I have used Windows, Linux, MacOS, and BeOS extensively, and am convinced that only BeOS does filetyping right. In fact, the BeOS filetyping solution is a perfect example of the success of Be's primordial strategy: To re-examine the failings and crude assumptions of OSes past, to learn from their mistakes, and to do it right this time.

Those who have been reading my stuff for a long time may consider this topic old-hat, but Free BeOS has brought a ton of new users to the platform, and recent discussions on beusertalk have reminded me that BeOS technology many of us now take for granted is still somewhat alien to new users.

Sins of the Past

In DOS/Windows (all flavors) and Unix/Linux, filetyping is handled entirely by the presence of 3- or 4-letter filename extensions. A file ending in .doc will open in Word or WordPad, a .txt file in Notepad or other preferred text editor, and so on. It's a simple and logical system, but has several disadvantages. First, new users have to learn these extensions. This problem is ameliorated somewhat through the use of Save dialogs that add extensions automatically, and later versions of Explorer hide filename extensions by default (which just masks the problem, rather than fixing it).

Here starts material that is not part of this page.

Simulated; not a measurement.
{"formula": "SrZn(SO4)2", "space_group": "R-3", "property": "spin–orbit splittings at the band edges", "method": {"name": "r²SCAN with spin–orbit coupling", "program": "dft", "known_error": "In our tests on 11 semiconductors with no atom heavier than tellurium, r²SCAN's split-off energies were typically 5% under the measured ones (in Carrier and Wei, arXiv:cond-mat/0403409), while its gaps are usually too narrow, and its spin splittings have had only one test against measurement (Sakano et al., arXiv:1205.3005)."}, "notes": ["The bands, and so the gap, were made self-consistent with spin–orbit coupling, with no atom moved.", "The crystal has an inversion, which with time reversal keeps every level twofold, so no band's spins are split.", "Coordinates of k are in the reciprocal axes of the conventional cell.", "The remaining notes are on the crystal's structure and ground state.", "The gap in r²SCAN is typically 20 to 30% too narrow, by our tests."], "structure": {"cell": {"a": 4.786, "c": 21.275}, "sites": [["Sr", "3a", 0, 0, 0], ["Zn", "3b", 0, 0, 0.5], ["S", "6c", 0, 0, 0.2468], ["O", "6c", 0, 0, 0.3166], ["O", "18f", 0.0056, 0.2974, 0.2258]], "relaxed_in": "r²SCAN", "starting_structure": "a calculated one from the Alexandria database"}, "values": {"r²SCAN_gap_without_the_coupling_eV": 6.09, "r²SCAN_gap_with_the_coupling_eV": 6.09, "valence_top_at": "near k = (0.56, −0.44, 0.81)", "conduction_bottom_at": "Γ", "valence_spin_splitting_meV": 0, "valence_spin_splitting_coefficient_α_eV_Å": 0, "conduction_spin_splitting_meV": 0, "conduction_spin_splitting_coefficient_α_eV_Å": 0}, "ground_state": {"method": "r²SCAN", "program": "dft", "energy_above_hull_meV_per_atom": 24, "magnetic_order": "none"}, "notes_on_the_results": {"notes": ["Without the coupling, neither edge is a threefold level that lies clear of the other bands, so no split-off energy is given."]}, "run_times": {"this_property": ["r²SCAN+SOC single point with band energies (12 atoms, 81 k-points, with a search for the band edges over many further k-points): 15 s on 16 vCPUs (AMD EPYC)."]}}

Second, a filename without an extension can't be identified properly by Windows or Unix. The user is not at liberty to name a text file "meeting notes" and expect to have it opened in their application of choice when double-clicked. This problem crops up all the time when Windows users receive files from MacOS or BeOS users. Windows simply doesn't know what to do with no-extension filenames, and has no mechanism to figure it out. It's an arbitrarily imposed limitation, it's not modern, and it's overly restrictive. It's just not good OS design.

Finally, the only way to change the type of a file in Windows or Unix is to rename it -- an unpleasant task if you've got thousands of files scattered through various subdirectories. And what if you want to change the associated application for one directory full of HTML files, while leaving associations for HTML on the rest of the system untouched? Again, Windows and Unix do not allow this kind of workflow freedom.

In MacOS, filetype information is stored in each file's resource fork. This is quite a bit better, as it allows users to name files elegantly, without having to learn filename extensions. Unfortunately, MacOS makes a gross assumption: That the app that created a file is the best app to launch it in. But what if you create your JPEGs in Photoshop, but want to be able to view them quickly in a fast-loading image editor, without having to launch the kitchen sink?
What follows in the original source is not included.